The same survey that I cited showed 59% of Singaporeans valuing “being just and fair to all” and 52% valuing “being progressive”. I would like to urge the Government to remove political conditions attached to arts funding with exceptions solely for artworks that promote criminality, racial or religious tensions.”

Then- Parliamentary Secretary for the Minister for Culture, Community and Youth, Mr Baey Yam Keng gave a response that did not seem to answer Mr Perera’s questions and comments.

Mr Baey said:

“NAC funding guidelines are published and are part of the funding agreement between NAC and the grant applicants. NAC seeks to enlarge the space for the arts to flourish without compromising on social cohesion and stability. As such, NAC does not fund activities which undermine public institutions, political parties or figures regardless of political affiliation. We believe that confidence in public institutions is fundamental to the future of Singapore.”

With the government stance as such, it is no wonder NAC reluctantly congratulated Liew for winning the internationally acclaimed awards without even mentioning the title of the book.

In-feasibility of independent art foundation due to Government’s hand in cookie jar

One might think that one possible solution is to have an independent foundation to issue grants to artists with talents and aspirations so that they will not be limited by the OB markers by the government bodies.
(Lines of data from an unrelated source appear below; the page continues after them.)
Calculated properties

GGA-PBEsol predicts that rhombohedral IrRuSi$_4$ (R$\bar{3}$m) (with the lattice vectors of RuCoSi$_4$) has an average nearest-neighbor distance ⟨d$_{NN}$⟩ of 2.364 Å and a mean distance d$_{avg}$ of the 8 nearest atoms from the Ir site of 2.388 Å.
PBE+D3(BJ) predicts that trigonal Mo$_3$S$_3$Se$_5$W (P3m1) ([0001]–[1$\bar{1}$00] shear strain: +1.5%) has an average nearest-neighbor distance ⟨d$_{NN}$⟩ of 2.476 Å, a minimum first-shell coordination distance d$_{min}$ of Mo of 2.408 Å and a longest Mo–neighbour distance in the first coordination sphere of 2.525 Å.
PBE+D3(BJ) gives orthorhombic tin monoxide (Pmn2$_1$) ([001]–[100] shear strain: +3.6%) an average nearest-neighbor distance ⟨d$_{NN}$⟩ of 2.154 Å, a minimum first-shell coordination distance d$_{min}$ of Sn of 2.154 Å and a longest Sn–neighbour distance in the first coordination sphere of 2.173 Å.
GGA-PBE predicts that rhombohedral CaO$_2$Sn (R3m) (with the lattice vectors of BaSnO$_2$) has an average nearest-neighbor distance ⟨d$_{NN}$⟩ of 2.257 Å and a mean distance d$_{avg}$ of the 4 nearest atoms from the Ca site of 2.524 Å.
GGA-PBEsol gives PbCdSSe (R3m) (+3% biaxial strain in the (11-20) plane, other dimensions held) an average nearest-neighbor distance ⟨d$_{NN}$⟩ of 2.850 Å, a minimum first-shell coordination distance d$_{min}$ of Se of 2.893 Å and a longest Se–neighbour distance in the first coordination sphere of 3.044 Å.
GGA-PBE gives trigonal BaGaGeH (P3m1) (remark: doubtful) an average nearest-neighbor distance ⟨d$_{NN}$⟩ of 2.194 Å.
GGA-PBE gives a 2D form of WMo2ReSe8 an average nearest-neighbor distance ⟨d$_{NN}$⟩ of 2.526 Å, a thickness excluding van der Waals radii of 3.408 Å, a unit-cell edge length a of 3.302 Å, a b-axis length of 11.61 Å and a mean distance d$_{avg}$ of the 3 nearest atoms from the Se site of 2.542 Å.
GGA-PBEsol gives a sheet of HfSnSe2Te2 (-1% biaxial strain in its plane) an average nearest-neighbor distance ⟨d$_{NN}$⟩ of 2.719 Å, a thickness excluding van der Waals radii of 3.436 Å, a minimum first-shell coordination distance d$_{min}$ of Te of 2.894 Å and a longest Te–neighbour distance in the first coordination sphere of 2.941 Å.
GGA-PBEsol predicts that cubic germanium monosulfide (Fm$\bar{3}$m) (with the lattice vectors of GeSe) has an average nearest-neighbor distance ⟨d$_{NN}$⟩ of 2.779 Å and a mean distance d$_{avg}$ of the 6 nearest atoms from the S site of 2.779 Å.
GGA-PBEsol predicts that a 2D sheet of nickel oxide (in-plane strain: -1.5%, biaxial) has an average nearest-neighbor distance ⟨d$_{NN}$⟩ of 1.858 Å, a thickness excluding van der Waals radii of 0.000 Å, a minimum first-shell coordination distance d$_{min}$ of O of 1.858 Å and a longest O–neighbour distance in the first coordination sphere of 1.858 Å.
r²SCAN predicts that hexagonal Mo$_5$N$_7$W$_2$ (P$\bar{6}$m2) (+3% biaxial (0001) strain at constant perpendicular cell length) has an average nearest-neighbor distance ⟨d$_{NN}$⟩ of 2.207 Å, a minimum first-shell coordination distance d$_{min}$ of N of 2.186 Å and a longest N–neighbour distance in the first coordination sphere of 2.273 Å.
GGA-PBEsol gives trigonal Al$_6$CoNiRu (P$\bar{3}$m1) (+2% biaxial (0001) strain at constant perpendicular cell length) an average nearest-neighbor distance ⟨d$_{NN}$⟩ of 2.464 Å, a minimum first-shell coordination distance d$_{min}$ of Ru of 2.509 Å and a longest Ru–neighbour distance in the first coordination sphere of 2.557 Å.
r²SCAN predicts that hexagonal Ag$_2$La (P6/mmm) (with the lattice vectors of LaZn$_2$) has an average nearest-neighbor distance ⟨d$_{NN}$⟩ of 2.852 Å and a mean distance d$_{avg}$ of the 3 nearest atoms from the Ag site of 2.655 Å.
GGA-PBEsol gives CaZn2P2 (P-3m1) (+2% biaxial strain in the (0001) plane, other dimensions held) an average nearest-neighbor distance ⟨d$_{NN}$⟩ of 2.546 Å, a minimum first-shell coordination distance d$_{min}$ of Ca of 2.939 Å and a longest Ca–neighbour distance in the first coordination sphere of 2.939 Å.
GGA-PBE predicts that hexagonal RuSnTi (P6$_3$mc) (with the lattice vectors of CuTiSn) has an average nearest-neighbor distance ⟨d$_{NN}$⟩ of 2.643 Å and a mean distance d$_{avg}$ of the 11 nearest atoms from the Ru site of 2.881 Å.
GGA-PBEsol predicts that Sr2TiN2Br2 (I4/mmm) (+1.6% uniaxial strain along [001], other dimensions held) has an average nearest-neighbor distance ⟨d$_{NN}$⟩ of 2.433 Å, a minimum first-shell coordination distance d$_{min}$ of N of 2.054 Å and a longest N–neighbour distance in the first coordination sphere of 2.054 Å.
PBE+D3(BJ) predicts that MgZnCl4 (P2/m) (on the lattice of MgCdCl4) has an average nearest-neighbor distance ⟨d$_{NN}$⟩ of 2.523 Å and a mean distance d$_{avg}$ of the 6 nearest atoms from the Zn site of 2.520 Å.
GGA-PBE predicts that Mg14CdSb (P-6m2) (remark: doubtful: the k-mesh, or the interpolation on it, may be too coarse) has an average nearest-neighbor distance ⟨d$_{NN}$⟩ of 3.150 Å, a unit-cell edge length a of 6.391 Å and a unit cell dimension c of 10.28 Å.
GGA-PBE predicts that orthorhombic MoTi (Cmmm) (uniaxially strained by +1% along [010], zero transverse strain) has an average nearest-neighbor distance ⟨d$_{NN}$⟩ of 2.674 Å, a minimum first-shell coordination distance d$_{min}$ of Ti of 2.674 Å and a longest Ti–neighbour distance in the first coordination sphere of 3.192 Å.
GGA-PBE predicts that rhombohedral GaIn$_3$O$_6$ (R3) ([0001]–[11$\bar{2}$0] shear strain: +1.12%) has an average nearest-neighbor distance ⟨d$_{NN}$⟩ of 2.076 Å, a minimum first-shell coordination distance d$_{min}$ of O of 1.992 Å and a longest O–neighbour distance in the first coordination sphere of 2.326 Å.
GGA-PBE gives Bi2RuFeO6 (R3) (-4.5% biaxial strain in the (0001) plane, other dimensions held) an average nearest-neighbor distance ⟨d$_{NN}$⟩ of 2.037 Å, a minimum first-shell coordination distance d$_{min}$ of Fe of 1.936 Å and a longest Fe–neighbour distance in the first coordination sphere of 2.049 Å.
GGA-PBEsol gives CdHgS2 (P-4m2) (on the lattice of CdHgSe2) an average nearest-neighbor distance ⟨d$_{NN}$⟩ of 2.638 Å and a mean distance d$_{avg}$ of the 4 nearest atoms from the S site of 2.646 Å.
GGA-PBEsol gives monoclinic Cd$_3$MgTe$_4$ (Cm) (+2.4% biaxial (010) strain at constant perpendicular cell length) an average nearest-neighbor distance ⟨d$_{NN}$⟩ of 2.836 Å, a minimum first-shell coordination distance d$_{min}$ of Cd of 2.839 Å and a longest Cd–neighbour distance in the first coordination sphere of 2.859 Å.
GGA-PBE gives cubic CdS$_2$ (Pa$\bar{3}$) (with the lattice vectors of ZnS$_2$) an average nearest-neighbor distance ⟨d$_{NN}$⟩ of 2.205 Å and a mean distance d$_{avg}$ of the 6 nearest atoms from the Cd site of 2.551 Å.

But that may not be so simple in Singapore’s context.

In an interview with TOC, Ong notes that the National Arts Council, the government, the arts industry are much involved together in the discussion of funding and the conditions of funding. Individuals are caught by the neck in a way through such discussion because it’s about a very essential need, which is funding to make things happen in this expensive city.

Ong thinks that the government should leave the arts completely and make everything into a free economy.

“You know that means that you don’t support anything. You can thrive or not thrive based on how you build up your economic resources yourself. There is no funding and hence no regulations.”

However, in doing so, Ong argues that the government should not compete with the independent arts group to get funding.

“Right now for most independent arts companies, our biggest competitor is the Arts Council, the National Arts Council which is getting the money. Most corporations want to be good corporate citizens. They’re not going to sponsor a small independent dance company. It is better to support let’s say, the whole festival or the dance programme or the national dance programme.”

“So it’s a very complicated space because on one level, funding is grabbed by the government, that means corporate funding is grabbed by the government and then after that, regulations are slapped on.”

Which is why Ong would prefer that the government does not grant funding for everything and then artists are completely free.

While Ong feels that it might be too scary of a proposition because it’s really kind of taking up the challenge, which is always presented to the arts scene as the survival of the fittest but it is a completely free economy without unfair competitions.

If the goal of the government is to develop a vibrant creative population that will bring Singapore to its next stage of development, then its goal is largely conflicted with its politically driven agenda to keep the mindset of its people within the OB markers. Especially if artists are expected to limit themselves to the perception of gate-keepers who are neither artistic inclined nor have a world-view, then the standard of art in Singapore will always be at the level, like Ong shared, where government funding will be safely granted and the artists learn to be contented with the sole-recognition from their pay masters.